More peer review fixes and attempt to resolve CI build errors.

Author: dgarske

arch.mk

@@ -563,13 +563,23 @@ endif
 ## RISCV (32-bit)
 ifeq ($(ARCH),RISCV)
   CROSS_COMPILE?=riscv32-unknown-elf-
-  # GCC 12-14 split CSR/fence.i into separate extensions (zicsr, zifencei)
-  # and require them explicitly. GCC 15+ re-implies them, and adding them
-  # explicitly can cause multilib lookup failures. Detect by testing if a
-  # CSR/fence.i instruction assembles WITHOUT the extension flag. If it
-  # fails, add the extension.
-  RISCV32_ZICSR := $(shell echo "void f(void){__asm__ volatile(\"csrr a0,mhartid\");}" | $(CROSS_COMPILE)gcc -march=rv32imac -mabi=ilp32 -x c -c - -o /dev/null 2>/dev/null || echo _zicsr)
-  RISCV32_ZIFENCEI := $(shell echo "void f(void){__asm__ volatile(\"fence.i\");}" | $(CROSS_COMPILE)gcc -march=rv32imac -mabi=ilp32 -x c -c - -o /dev/null 2>/dev/null || echo _zifencei)
+  # Detect zicsr/zifencei support: GCC 12+ may require these extensions
+  # explicitly. However, GCC 15 decomposes arch strings (m→zmmul,
+  # a→zaamo+zalrsc, c→zca) which can break multilib lookup.
+  # Verify with a link test, not just compile, to catch multilib mismatches.
+  RISCV32_ZICSR := $(shell echo "void _start(void){}" | \
+    $(CROSS_COMPILE)gcc -march=rv32imac_zicsr -mabi=ilp32 -c -x c - -o /dev/null 2>/dev/null && echo _zicsr)
+  RISCV32_ZIFENCEI := $(shell echo "void _start(void){}" | \
+    $(CROSS_COMPILE)gcc -march=rv32imac_zifencei -mabi=ilp32 -c -x c - -o /dev/null 2>/dev/null && echo _zifencei)
+  ifneq ($(RISCV32_ZICSR)$(RISCV32_ZIFENCEI),)
+    RISCV32_EXT_LINK_OK := $(shell echo "void _start(void){}" | \
+      $(CROSS_COMPILE)gcc -march=rv32imac$(RISCV32_ZICSR)$(RISCV32_ZIFENCEI) \
+      -mabi=ilp32 -nostartfiles -x c - -o /dev/null 2>/dev/null && echo ok)
+    ifneq ($(RISCV32_EXT_LINK_OK),ok)
+      RISCV32_ZICSR :=
+      RISCV32_ZIFENCEI :=
+    endif
+  endif
   ARCH_FLAGS=-march=rv32imac$(RISCV32_ZICSR)$(RISCV32_ZIFENCEI) -mabi=ilp32 -mcmodel=medany
   CFLAGS+=-fno-builtin-printf -DUSE_M_TIME -g -nostartfiles -DARCH_RISCV
   CFLAGS+=$(ARCH_FLAGS)
@@ -619,13 +629,20 @@ ifeq ($(ARCH),RISCV64)
     UPDATE_OBJS?=src/update_ram.o
   endif
 
-  # GCC 12-14 split CSR/fence.i into separate extensions (zicsr, zifencei)
-  # and require them explicitly.

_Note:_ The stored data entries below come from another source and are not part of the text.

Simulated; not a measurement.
{"property": "energy of a planar fault", "host": "SiC", "host_structure": "zinc-blende", "fault": "intrinsic stacking fault on (1 1 1)", "condition": "+3% of normal strain", "series": ["The intrinsic stacking fault on (1 1 1) in zinc-blende SiC, by normal strain"], "definition": "The energy is the excess over the perfect crystal, for each unit of the fault's area. A negative energy means that the faulted crystal lies below the perfect one. The strain lies along the normal, with the plane's lattice held. Every functional's energy is at r²SCAN's constant normal stress, and counts the work done against that, which is most of the strain's effect, so their agreement on it says little.", "method": "r²SCAN, with plane waves and PAW, in a periodic cell of 40 atoms with no vacuum, and one fault in its 52 Å. The stacking defines the structure, so none was searched for. The atoms and the cell relaxed along the normal, keeping the threefold symmetry. The plane waves faded out smoothly about a cutoff of 390 eV, with Gaussian smearing of 0.01 eV, and energies are taken to zero width. It was relaxed on 9×9×1 k-points, and its energy is on 15×15×1. The DFT code's search for lower electronic states ran on each final structure, and included magnetic ones. HSE06, PBEsol and LDA repeated it as single points on r²SCAN's structures, at 390, 390 and 390 eV. The structures were scaled by 1.000 for PBEsol and 0.994 for LDA, which brings the pure host to that functional's own volume. HSE06 took the coarser mesh, and its energies add r²SCAN's change from that to the finer one. TASK gave band edges alone. There is no spin–orbit coupling, and no vibration or temperature. Neighbours are listed out to 2.30 Å, or to 1.22 times the nearest one's distance if that is more.", "known_errors": "Against measured intrinsic, I2 and single Shockley faults in 20 semiconductors, the median error was 10% (6 mJ/m²) in r²SCAN, 11% in HSE06, 18% in PBEsol and 29% in LDA. r²SCAN missed by a factor of 1.7 to 4.6 in ZnO, where it was low, and in GaN, InN, BeO, ZnS and ZnSe, where it was high. Other stackings' energies weren't checked. Cells half as long again moved 14 faults' energies by 1.2 mJ/m² (0.5%) on average, and at most by 9 (2.5%). The effect of strain or of carriers hasn't been checked against measurements.", "fault_energy_mJ_per_m2": {"r2SCAN": -9.5, "HSE06": -15.1, "PBEsol": -26.5, "LDA": -25.3}, "agreement": "The methods agree on the sign. They span 17, or 89% of their mean size.", "band_edges": {"about": "These are one-electron levels of the repeated cell, with no exciton. Each shift is from the perfect crystal's edge, aligned by the atoms' potentials midway between faults, and a narrowing over the gap means that the bands overlap. r²SCAN looked for the edges at the crystal's valleys and along lines of the plane's zone, and the other functionals took its best k-points, which are in the cell's first two reciprocal vectors. A share is a level's within 4 Å of a fault's middle, where 15% of the atoms lie. A level that the fault binds weakly or repels depends on the faults' spacing, and on the field that their steps of potential leave between them. A shift away from the gap comes from the repetition, and a lone fault has none. Against 12 measured falls of an exciton's energy at stacking faults, HSE06's narrowing had a median error of 23% (0.03 eV). It was within 15% for six of seven faults in 4H-SiC and 78% too large for the (4,1) fault, and 31 to 52% too small in GaN, ZnO and GaAs. Other boundaries' levels weren't checked. Cells half as long again moved five narrowings by 0.02 eV (14%) on average, and more than doubled 3C-SiC's, which is polar.", "HSE06": {"perfect_gap_eV": 2.142, "narrowing_eV": 0.016, "last_filled_level": {"shift_eV": 0.05, "share_near_a_fault": 0.4, "k_in_the_plane": [0.0, 0.0]}, "first_empty_level": {"shift_eV": 0.034, "share_near_a_fault": 0.02, "k_in_the_plane": [0.5, 0.5]}}, "r2SCAN": {"perfect_gap_eV": 1.634, "narrowing_eV": 0.012, "last_filled_level": {"shift_eV": 0.046, "share_near_a_fault": 0.36, "k_in_the_plane": [0.0, 0.0]}, "first_empty_level": {"shift_eV": 0.034, "share_near_a_fault": 0.02, "k_in_the_plane": [0.5, 0.5]}}, "TASK": {"perfect_gap_eV": 1.905, "narrowing_eV": 0.018, "last_filled_level": {"shift_eV": 0.052, "share_near_a_fault": 0.34, "k_in_the_plane": [0.0, 0.0]}, "first_empty_level": {"shift_eV": 0.034, "share_near_a_fault": 0.02, "k_in_the_plane": [0.5, 0.5]}}, "agreement_on_the_narrowing": "The methods agree on the sign. They span 0.006, or 39% of their mean size."}, "rise_in_an_electron's_potential_energy_across_the_fault_towards_the_cation_face_eV": {"r2SCAN": 0.186, "HSE06": 0.19, "PBEsol": 0.18, "LDA": 0.18}, "at_the_fault_r2SCAN": {"energy_for_each_cell_of_the_plane_meV": -4.9, "area_of_that_cell_ang2": 8.22, "on_the_coarser_mesh_mJ_per_m2": -9.5, "expansion_along_the_normal_ang": 0.017, "layers_by_cubic_or_hexagonal_stacking": "ccccccccchhccccccccc", "nearest_inequivalent_atoms": [{"element": "Si", "height_ang": -4.86, "stacking": "cubic", "neighbours_ang": "3 C at 1.896, 1 C at 1.933", "bader_charge_e": 2.86}, {"element": "C", "height_ang": -2.93, "stacking": "cubic", "neighbours_ang": "3 Si at 1.897, 1 Si at 1.933", "bader_charge_e": -2.86}, {"element": "Si", "height_ang": -2.27, "stacking": "hexagonal", "neighbours_ang": "3 C at 1.897, 1 C at 1.939", "bader_charge_e": 2.85}, {"element": "C", "height_ang": -0.33, "stacking": "hexagonal", "neighbours_ang": "3 Si at 1.897, 1 Si at 1.939", "bader_charge_e": -2.86}, {"element": "Si", "height_ang": 0.33, "stacking": "hexagonal", "neighbours_ang": "3 C at 1.897, 1 C at 1.939", "bader_charge_e": 2.86}, {"element": "C", "height_ang": 2.27, "stacking": "hexagonal", "neighbours_ang": "3 Si at 1.896, 1 Si at 1.939", "bader_charge_e": -2.85}, {"element": "Si", "height_ang": 2.92, "stacking": "cubic", "neighbours_ang": "3 C at 1.896, 1 C at 1.933", "bader_charge_e": 2.86}, {"element": "C", "height_ang": 4.86, "stacking": "cubic", "neighbours_ang": "3 Si at 1.896, 1 Si at 1.933", "bader_charge_e": -2.86}]}, "perfect_crystal_r2SCAN": {"space_group": "F-43m (216)", "unstrained_cell_to_which_the_indices_refer": {"a_ang": 4.356, "b_ang": 4.356, "c_ang": 4.356, "alpha": 90.0, "beta": 90.0, "gamma": 90.0}, "bulk_modulus_at_fixed_shape_and_sites_GPa": 227, "unstrained_gap_eV": 1.72, "stress_xx_yy_zz_GPa_tension_positive": [1.3, 1.3, 15.9], "atoms": [{"element": "C", "neighbours_ang": "3 Si at 1.896, 1 Si at 1.933", "bader_charge_e": -2.85}, {"element": "Si", "neighbours_ang": "3 C at 1.896, 1 C at 1.933", "bader_charge_e": 2.85}]}, "structure_r2SCAN": {"space_group": "P3m1 (156)", "cell_ang": [[3.08, 0.0, 0.0], [1.54, 2.668, 0.0], [0.0, 0.0, 51.83]], "atoms_ang": ["Si 0.000 0.000 -0.009", "C 0.000 0.000 1.925", "Si 3.080 1.779 2.582", "C 3.080 1.779 4.516", "Si 1.540 0.889 5.173", "C 1.540 0.889 7.106", "Si 0.000 0.000 7.763", "C 0.000 0.000 9.697", "Si 3.080 1.779 10.354", "C 3.080 1.779 12.288", "Si 1.540 0.889 12.945", "C 1.540 0.889 14.879", "Si 0.000 0.000 15.536", "C 0.000 0.000 17.470", "Si 3.080 1.779 18.127", "C 3.080 1.779 20.060", "Si 1.540 0.889 20.717", "C 1.540 0.889 22.650", "Si 0.000 0.000 23.311", "C 0.000 0.000 25.250", "Si 1.540 0.889 25.909", "C 1.540 0.889 27.848", "Si 0.000 0.000 28.504", "C 0.000 0.000 30.437", "Si 3.080 1.779 31.095", "C 3.080 1.779 33.028", "Si 1.540 0.889 33.685", "C 1.540 0.889 35.619", "Si 0.000 0.000 36.276", "C 0.000 0.000 38.210", "Si 3.080 1.779 38.867", "C 3.080 1.779 40.801", "Si 1.540 0.889 41.458", "C 1.540 0.889 43.392", "Si 0.000 0.000 44.048", "C 0.000 0.000 45.982", "Si 3.080 1.779 46.639", "C 3.080 1.779 48.573", "Si 1.540 0.889 49.230", "C 1.540 0.889 51.164"]}, "run_times": ["r²SCAN relaxation of the perfect crystal, in the DFT code (2 atoms): 8 s on 8 vCPUs (AMD EPYC).", "r²SCAN relaxation of a fault, with single points of it and of the perfect crystal, in the DFT code (40 atoms): 92 s on 16 vCPUs (AMD EPYC).", "HSE06 single points on r²SCAN's structures, in the DFT code (40 atoms): 258 s on 16 vCPUs (AMD EPYC).", "PBEsol search for the perfect crystal's volume, in the DFT code (2 atoms): 3 s on 8 vCPUs (AMD EPYC).", "PBEsol single points on r²SCAN's structures, in the DFT code (40 atoms): 77 s on 16 vCPUs (Intel Xeon).", "LDA search for the perfect crystal's volume, in the DFT code (2 atoms): 4 s on 8 vCPUs (AMD EPYC).", "LDA single points on r²SCAN's structures, in the DFT code (40 atoms): 78 s on 16 vCPUs (Intel Xeon 6975P-C).", "TASK single points on r²SCAN's structures, in the DFT code (40 atoms): 174 s on 16 vCPUs (Intel Xeon 6975P-C)."]}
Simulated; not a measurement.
{"series": "ZrO2 with n Sr on cation sites and n anion vacancies, in a cell of 32 formula units, as a (111) film at +2% strain", "what_changes": "the number n", "about": "These values are gathered from the members' own records, and the series may have further members that aren't given here. A pair of members is compared in the methods that have both. The methods disagree on it if two put it in opposite orders, each by more than any stated margin, and it's otherwise too close to tell if one is within that margin. Signs are counted likewise. A percentage is null where the mean size is within the margin. Agreement between methods doesn't show that they're right.", "quantities": [{"quantity": "the monoclinic (P2₁/c) phase's energy over that of the polar phase in the film's named orientation, in meV per formula unit", "methods_and_checks": ["DFT, from structures that the learned potential PET-MAD proposed. Each semilocal functional has its own relaxations, and any other method is a single point on those of r²SCAN+rVV10. A film is a bulk cell, strained from its own composition's stress-free polar phase. This phase takes its lowest orientation on that plane, while the polar one that it's set against isn't turned. The nearest checks against measurements follow, for r²SCAN+rVV10. The tetragonal phase's energy over the monoclinic's at 0 K, against the heats of that change in hot HfO2 and ZrO2: 28% too high on 2 values (mark 30%); the change is 98% off. This missed our marks. Whether the dopants with which one lab found a high remanent polarisation (Y, La, Sr, Ba, Nd, Sm and Er) favour polar over monoclinic HfO2, at 6.25%, more than those with a low one (Al, Ga, In, Mg, Co and Ni): 42 of 42 pairs go the right way. This met our marks. The order within either group wasn't tested. Which way HfO2's phases move with more Y, Sr, Ba, Mg or Ce, against experiment: 5 of 6 go the right way. This met our marks. The wrong one is Mg's."], "members": [{"member": "n = 0 (Zr32O64)", "r²SCAN+rVV10": -13.9, "r²SCAN": -16.3, "PBEsol": -21.0, "LDA": -15.9, "HSE06": -16.4}, {"member": "n = 1 (Zr31SrO63)", "r²SCAN+rVV10": -6.1, "r²SCAN": -8.8, "PBEsol": -12.9, "LDA": -7.5, "HSE06": -8.9}], "agreement": {"margin": 2.0, "all methods": {"on_each_member's_sign": {"agree": 2, "disagree": 0}, "on_each_pair's_order": {"agree": 1, "disagree": 0}}, "r²SCAN against r²SCAN+rVV10": {"on_each_member's_sign": {"agree": 2, "disagree": 0}, "on_each_pair's_order": {"agree": 1, "disagree": 0}, "mean_difference": -2.55, "mean_absolute_difference_as_percent_of_the_mean_size": 25.5, "mean_absolute_difference_in_changes_between_members_as_percent_of_their_mean_size": 3.8}, "PBEsol against r²SCAN+rVV10": {"on_each_member's_sign": {"agree": 2, "disagree": 0}, "on_each_pair's_order": {"agree": 1, "disagree": 0}, "mean_difference": -6.95, "mean_absolute_difference_as_percent_of_the_mean_size": 69.5, "mean_absolute_difference_in_changes_between_members_as_percent_of_their_mean_size": 3.8}, "LDA against r²SCAN+rVV10": {"on_each_member's_sign": {"agree": 2, "disagree": 0}, "on_each_pair's_order": {"agree": 1, "disagree": 0}, "mean_difference": -1.7, "mean_absolute_difference_as_percent_of_the_mean_size": 17.0, "mean_absolute_difference_in_changes_between_members_as_percent_of_their_mean_size": 7.7}, "HSE06 against r²SCAN+rVV10": {"on_each_member's_sign": {"agree": 2, "disagree": 0}, "on_each_pair's_order": {"agree": 1, "disagree": 0}, "mean_difference": -2.65, "mean_absolute_difference_as_percent_of_the_mean_size": 26.5, "mean_absolute_difference_in_changes_between_members_as_percent_of_their_mean_size": 3.8}}}, {"quantity": "the tetragonal (P4₂/nmc) phase's energy over that of the polar phase in the film's named orientation, in meV per formula unit", "methods_and_checks": ["DFT, from structures that the learned potential PET-MAD proposed. Each semilocal functional has its own relaxations, and any other method is a single point on those of r²SCAN+rVV10. A film is a bulk cell, strained from its own composition's stress-free polar phase. This phase takes its lowest orientation on that plane, while the polar one that it's set against isn't turned. The nearest checks against measurements follow, for r²SCAN+rVV10. The tetragonal phase's energy over the monoclinic's at 0 K, against the heats of that change in hot HfO2 and ZrO2: 28% too high on 2 values (mark 30%); the change is 98% off. This missed our marks. Whether the dopants with which one lab found a high remanent 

route has a start and an end. Each is this route's own local minimum, with the reactants or the products side by side, and their lowest form can lie well under it. A site alone was relaxed once from the clean stack's structure, with no search for lower forms. A separate search found a neutral form over 0.1 eV lower in HSE06 for 36 of 135 vacancies and 2 of 177 dangling bonds, by 0.55 eV on average (43% of the top's height over the separated parts) and up to 1.8. Against 10 measured activation energies of H₂'s reaction with dangling bonds and of the H's loss, with zero-point terms, HSE06 was 0.35 eV off on average (16% of their size). That missed our marks, but beat predicting no change between like cases. The others' mean misses were: HISS 0.36 eV (17%), r²SCAN 0.39 eV (18%). At the Si and Ge of a channel, its barriers counted from H₂ in the gas were on average 0.33 eV too low (21%), and its energies to free an H atom 0.48 eV too high (18%). Those are all in Si, SiGe, SiC or SiO₂, and no other material's, passivant's or step's energy was checked."], "members": [{"member": "H₂", "note": "In r²SCAN another route's end, with the products placed otherwise, lies 0.18 eV under this one's, so the barrier from there is that much higher.", "HSE06": 0.45, "HISS": 0.41, "LC-ωPBE": 0.39, "r²SCAN": 0.44, "r²SCAN+rVV10": 0.43, "RPBE": 0.57}, {"member": "H₂O", "note": "In HSE06 and r²SCAN the H that is given off ends bonded to Si167, and not as a free atom.", "HSE06": 0.42, "HISS": 0.39, "LC-ωPBE": 0.42, "r²SCAN": 0.31, "r²SCAN+rVV10": 0.32, "RPBE": 0.32}], "agreement": {"margin": 0.05, "all methods": {"on_each_member's_sign": {"agree": 2, "disagree": 0}, "on_each_pair's_order": {"agree": 0, "disagree": 0, "too_close_to_tell": 1}}, "HISS against HSE06": {"on_each_member's_sign": {"agree": 2, "disagree": 0}, "on_each_pair's_order": {"agree": 0, "disagree": 0, "too_close_to_tell": 1}, "mean_difference": -0.035, "mean_absolute_difference_as_percent_of_the_mean_size": 8.0, "mean_absolute_difference_in_changes_between_members_as_percent_of_their_mean_size": null}, "LC-ωPBE against HSE06": {"on_each_member's_sign": {"agree": 2, "disagree": 0}, "on_each_pair's_order": {"agree": 0, "disagree": 0, "too_close_to_tell": 1}, "mean_difference": -0.03, "mean_absolute_difference_as_percent_of_the_mean_size": 6.9, "mean_absolute_difference_in_changes_between_members_as_percent_of_their_mean_size": null}, "r²SCAN against HSE06": {"on_each_member's_sign": {"agree": 2, "disagree": 0}, "on_each_pair's_order": {"agree": 0, "disagree": 0, "too_close_to_tell": 1}, "mean_difference": -0.06, "mean_absolute_difference_as_percent_of_the_mean_size": 13.8, "mean_absolute_difference_in_changes_between_members_as_percent_of_their_mean_size": null}, "r²SCAN+rVV10 against HSE06": {"on_each_member's_sign": {"agree": 2, "disagree": 0}, "on_each_pair's_order": {"agree": 0, "disagree": 0, "too_close_to_tell": 1}, "mean_difference": -0.06, "mean_absolute_difference_as_percent_of_the_mean_size": 13.8, "mean_absolute_difference_in_changes_between_members_as_percent_of_their_mean_size": null}, "RPBE against HSE06": {"on_each_member's_sign": {"agree": 2, "disagree": 0}, "on_each_pair's_order": {"agree": 0, "disagree": 0, "too_close_to_tell": 1}, "mean_difference": 0.01, "mean_absolute_difference_as_percent_of_the_mean_size": 25.3, "mean_absolute_difference_in_changes_between_members_as_percent_of_their_mean_size": null}}}]}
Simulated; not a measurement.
{"step": "CH2C(CH2)NCHC* → CH2C(CH2)N* + CHC*", "face": "δ-Ni₂Si(100)", "about": "Part of a network of reactions for the thermal atomic layer deposition of Ni2Si on itself. The slab was cut from the crystal at rev-vdW-DF2's lattice (a = 5.016, b = 3.715, c = 7.040 Å), and is 6.9 Å thick, with its lowest 44% of atoms held and Ni outermost. In rev-vdW-DF2 it had the lowest surface energy, by only 1 to 3%, of 57 endings of 9 low-index faces that aren't polar, each in its smallest cell, at chemical potentials midway between those of the film's equilibria with its two neighbouring solids. In rev-vdW-DF2's tests of this slab with Cl, CO and an adatom, a finer k-mesh than the energies' moved an energy of adsorption by up to 0.007 eV (0.5%), a wider cell (where the site was the same) by 0.009 eV (0.7%), and more held layers by 0.07 eV (5.0%), where the percentages are of those energies' mean size. The film is taken to be this form of the crystal, though it may grow in another, or be amorphous.", "method": "Plane-wave PAW DFT in our DFT code. rev-vdW-DF2 made the structures and vibrations, from starts that learned potentials proposed, and r²SCAN+rVV10, optB88-vdW and RPBE are single points on those structures. optB88-vdW is close kin to rev-vdW-DF2, so their agreement shows little, and RPBE has no dispersion, so it binds large fragments too weakly. A star marks what is adsorbed. Each fragment is alone in its cell on a clean face, where a film that grows is crowded and rough. Energies are electronic, with no zero-point energy unless they say so. The slab is Ni48Si24, with its lowest 32 atoms held, in a cell of 1.05 nm² by 22.5 Å, with a dipole correction. Its k-mesh is 2×2 shifted for structures and 3×3 for energies, which are extrapolated from a Gaussian smearing of 0.2 eV. Each energy had a search for lower electronic states. rev-vdW-DF2's also tested for a magnet, and the other methods have spin only where it found one. Reactants and products are each at their lowest found, and apart, from runs that aren't among those timed here. Atoms count as bonded within 1.22 times the sum of their covalent radii plus 0.1 Å, and hollows of different stacking aren't told apart.", "search": "The learned potential PET-MAD began 18 scans and 40 guesses with the bonds half made, and refined the lowest, which it also tried at 24 other places. Another learned potential climbed from 32 copies of the lowest tops. DFT tried 4 of the lowest paths, and a lower one may exist. Moves between sites and conformers are taken to be faster than the step. One calculator jumped between all these structures, which is the likely cause of any warning on its trajectory's energy.", "known_errors": ["Against 15 barriers of small molecules on Ru, Rh, Ir and NiAl, derived from measurements (three are those of functionals that match molecular beams, one of them RPBE), the mean absolute error was 0.41 eV (46% of the mean size) in rev-vdW-DF2, 0.50 (55%) in r²SCAN+rVV10, 0.35 (39%) in optB88-vdW and 0.16 (18%) in RPBE. On average rev-vdW-DF2 put the 7 from the gas 0.56 eV (77%) too low, the 5 splittings on the surface 0.29 eV (31%) too low and the 3 recombinations 0.28 eV (22%) too high. In rev-vdW-DF2, 29 differences between them of over 0.2 eV (0.87 on average) were 58% off, and 86% had the right sign. So rev-vdW-DF2 missed our pass mark (0.2 eV and 25%, with differences under 50% off and 85% right in sign). RPBE met it. Trends between faces are barely tested. No measured case had a halogen, a precursor or a large ligand, or was on Mo or a silicide.", "A random 162 steps were searched again on PET-MAD alone, about three times as hard and from another seed. In rev-vdW-DF2 its top was over 0.1 eV lower (about 14% of a typical barrier) in 24, and that much higher in 11. Only 10 of the lower ones were converged saddles that lead to the products, and those were at most 0.5 eV lower.", "As a test of the program alone, VASP made r²SCAN+rVV10 single points on the same structures for 83 steps of smaller fragments without spin. Its barriers differed from our DFT code's by a mean 0.003 eV (0.5% of their mean size), and by at most 0.01."], "outcome": "The top is a saddle that was converged on DFT's forces, with a negative curvature along its mode. DFT relaxations from its two sides gave the structures before and after it.", "top_above_the_reactants_eV": {"rev-vdW-DF2": 1.34, "r²SCAN+rVV10": 1.37, "optB88-vdW": 1.34, "RPBE": 1.18, "range": "0.19 eV, 15% of their mean size (0.03 eV without RPBE)"}, "reaction_energy_eV": {"rev-vdW-DF2": 0.18, "r²SCAN+rVV10": 0.13, "optB88-vdW": 0.18, "RPBE": -0.05, "range": "0.23 eV, 170% of their mean size (0.05 eV without RPBE)", "signs": "differ"}, "rates": {"about": "By transition-state theory, at kT/h over the highest in free energy of the top and the two sides, with no tunnelling, diffusion or count of equivalent paths. Where two fragments meet, a constant is per site, and is to be multiplied by both coverages. The adsorbate's atoms vibrate harmonically on a rigid slab, with imaginary modes and those under 50 cm⁻¹ raised to that, which understates the entropy of what is loosely bound.", "°C": [200, 300, 400], "forward": {"rev-vdW-DF2_zero_point_change_to_the_top_eV": -0.1, "rev-vdW-DF2_prefactor_over_the_top_at_300_°C_per_s": "1.6e+13", "log10_rate_constant_per_s": {"rev-vdW-DF2": [-0.1, 2.3, 4.0], "r²SCAN+rVV10": [-0.5, 2.0, 3.7], "optB88-vdW": [-0.2, 2.3, 4.0], "RPBE": [1.6, 3.7, 5.2], "range": [2.1, 1.7, 1.5], "range_without_RPBE": [0.4, 0.3, 0.3]}}, "backward": {"rev-vdW-DF2_zero_point_change_to_the_top_eV": -0.01, "rev-vdW-DF2_prefactor_over_the_top_at_300_°C_per_s": "1.9e+12", "log10_rate_constant_per_s": {"rev-vdW-DF2": [0.1, 2.2, 3.7], "r²SCAN+rVV10": [-0.9, 1.4, 3.0], "optB88-vdW": [0.0, 2.2, 3.7], "RPBE": [-0.7, 1.5, 3.1], "range": [1.0, 0.8, 0.7], "range_without_RPBE": [1.0, 0.8, 0.7]}}}, "in_rev-vdW-DF2": {"apart": {"CH2C(CH2)NCHC*": "C to 3 Ni and 1 Si; N to 1 Si; C to 1 Ni (×3)", "CH2C(CH2)N*": "C to 1 Ni (×2); N to 2 Ni and 1 Si", "CHC*": "C to 2 Ni; C to 1 Ni"}, "along_the_path": {"before": {"eV_against_the_top_on_the_structures_mesh": -0.79, "parting_C2–N4_Å": 1.41, "bonded": "C to 2 Ni and 1 Si; C to 1 Ni (×3); N to 2 Ni"}, "top": {"eV_against_the_top_on_the_structures_mesh": 0.0, "parting_C2–N4_Å": 1.98, "bonded": "C to 2 Ni and 1 Si; C to 1 Ni (×3); N to 2 Ni"}, "after": {"eV_against_the_top_on_the_structures_mesh": -0.98, "parting_C2–N4_Å": 3.05, "bonded": "C to 1 Ni (×4); N to 2 Ni and 1 Si"}}, "at_the_top": {"bonds_to_the_slab_Å": {"C1–Ni(s)": [1.91, 2.16], "C1–Si(s)": [2.0], "C2–Ni(s)": [1.95], "N4–Ni(s)": [1.95, 1.96], "C6–Ni(s)": [2.04], "C9–Ni(s)": [2.04]}, "own_bonds_Å": {"C1–C2": 1.32, "N4–C5": 1.38, "C5–C6": 1.44, "C5–C9": 1.46}, "bader_charge_e": -1.5, "bader_charges_e": {"C1": -0.72, "C2": -0.12, "N4": -0.96, "C5": 0.37, "C6": -0.16, "C9": -0.15}, "work_function_eV": {"clean": 4.95, "with_it": 4.58}, "d_band_centre_of_the_bonded_atoms_when_clean_eV": -1.45, "largest_move_of_a_slab_atom_Å": 0.63, "wavenumbers_cm-1": "347i 125 188 227 271 307 334 358 370 379 457 503 565 619 657 671 712 850 876 908 933 976 1022 1229 1263 1402 1417 1439 2976 2991 3058 3085 3166", "structure_Å": "C1 0.00 0.00 0.94; C2 -0.81 0.69 1.73; H3 -1.16 0.75 2.75; N4 -1.17 2.52 1.04; C5 -2.17 3.34 1.52; C6 -3.48 2.85 1.88; H7 -3.58 1.77 2.01; H8 -4.05 3.45 2.59; C9 -1.92 4.78 1.53; H10 -0.86 5.04 1.60; H11 -2.55 5.35 2.22; Si(s) 0.62 0.74 -0.81; Ni(s) 0.93 -1.45 0.11; Ni(s) -1.71 0.94 0.01; Ni(s) -0.02 2.95 -0.47; Ni(s) -4.26 3.50 0.11; Ni(s) -2.55 5.38 -0.32"}}, "notes_on_the_results": {"doubts": ["CH2C(CH2)NCHC* moves an atom of the slab by 0.78 Å, so it doesn't simply lie on the face as that was cut."]}, "run_times": ["a search for a fragment's poses with the learned potential PET-MAD (83 atoms): 813 s on 16 vCPUs (Intel Xeon).", "a search for a step's saddles with the learned potential PET-MAD (83 atoms): 1,103 s on 16 vCPUs (AMD EPYC).", "rev-vdW-DF2 search for a saddle and its ends in our DFT code, with the learned potential PET-MAD choosing the steps, 2 runs (83 atoms): 491 to 950 s each on 16 vCPUs (AMD EPYC, Intel Xeon).", "rev-vdW-DF2 relaxation of a slab in our DFT code (72 atoms): 23 s on 16 vCPUs (AMD EPYC).", "rev-vdW-DF2 single point on a slab in our DFT code, with a search for lower electronic states, 3 runs (72 to 83 atoms): 21 to 337 s each on 16 vCPUs (AMD EPYC, Intel Xeon).", "r²SCAN+rVV10 single point on a slab in our DFT code, with a search for lower electronic states, 2 runs (72 to 83 atoms): 89 to 458 s each on 16 vCPUs (AMD EPYC, Intel Xeon).", "optB88-vdW single point on a slab in our DFT code, with a search for lower electronic states, 2 runs (72 to 83 atoms): 32 to 64 s each on 16 vCPUs (AMD EPYC).", "RPBE single point on a slab in our DFT code, with a search for lower electronic states, 2 runs (72 to 83 atoms): 26 to 45 s each on 16 vCPUs (AMD EPYC).", "searches for saddles and their ends with a learned potential, and not DFT (83 atoms): 24 s on one shared H100.", "rev-vdW-DF2 force constants of an adsorbate by finite differences in our DFT code, 2 runs (83 atoms): 654 to 1,367 s each on 16 vCPUs (Intel Xeon)."]}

GCC 15+ re-implies them, and adding them
-  # explicitly can cause multilib lookup failures. Detect by testing if a
-  # CSR/fence.i instruction assembles WITHOUT the extension flag. If it
-  # fails, add the extension.
-  RISCV64_ZICSR := $(shell echo "void f(void){__asm__ volatile(\"csrr a0,mhartid\");}" | $(CROSS_COMPILE)gcc -march=rv64imac -mabi=lp64 -x c -c - -o /dev/null 2>/dev/null || echo _zicsr)
-  RISCV64_ZIFENCEI := $(shell echo "void f(void){__asm__ volatile(\"fence.i\");}" | $(CROSS_COMPILE)gcc -march=rv64imac -mabi=lp64 -x c -c - -o /dev/null 2>/dev/null || echo _zifencei)
+  # Detect zicsr/zifencei support with link verification (see RV32 comment)
+  RISCV64_ZICSR := $(shell echo "void _start(void){}" | \
+    $(CROSS_COMPILE)gcc -march=rv64imafd_zicsr -mabi=lp64d -c -x c - -o /dev/null 2>/dev/null && echo _zicsr)
+  RISCV64_ZIFENCEI := $(shell echo "void _start(void){}" | \
+    $(CROSS_COMPILE)gcc -march=rv64imafd_zifencei -mabi=lp64d -c -x c - -o /dev/null 2>/dev/null && echo _zifencei)
+  ifneq ($(RISCV64_ZICSR)$(RISCV64_ZIFENCEI),)
+    RISCV64_EXT_LINK_OK := $(shell echo "void _start(void){}" | \
+      $(CROSS_COMPILE)gcc -march=rv64imafd$(RISCV64_ZICSR)$(RISCV64_ZIFENCEI) \
+      -mabi=lp64d -nostartfiles -x c - -o /dev/null 2>/dev/null && echo ok)
+    ifneq ($(RISCV64_EXT_LINK_OK),ok)
+      RISCV64_ZICSR :=
+      RISCV64_ZIFENCEI :=
+    endif
+  endif
 
   ifeq ($(RISCV_MMODE),1)
     # E51 core: rv64imac (no FPU, no crypto extensions)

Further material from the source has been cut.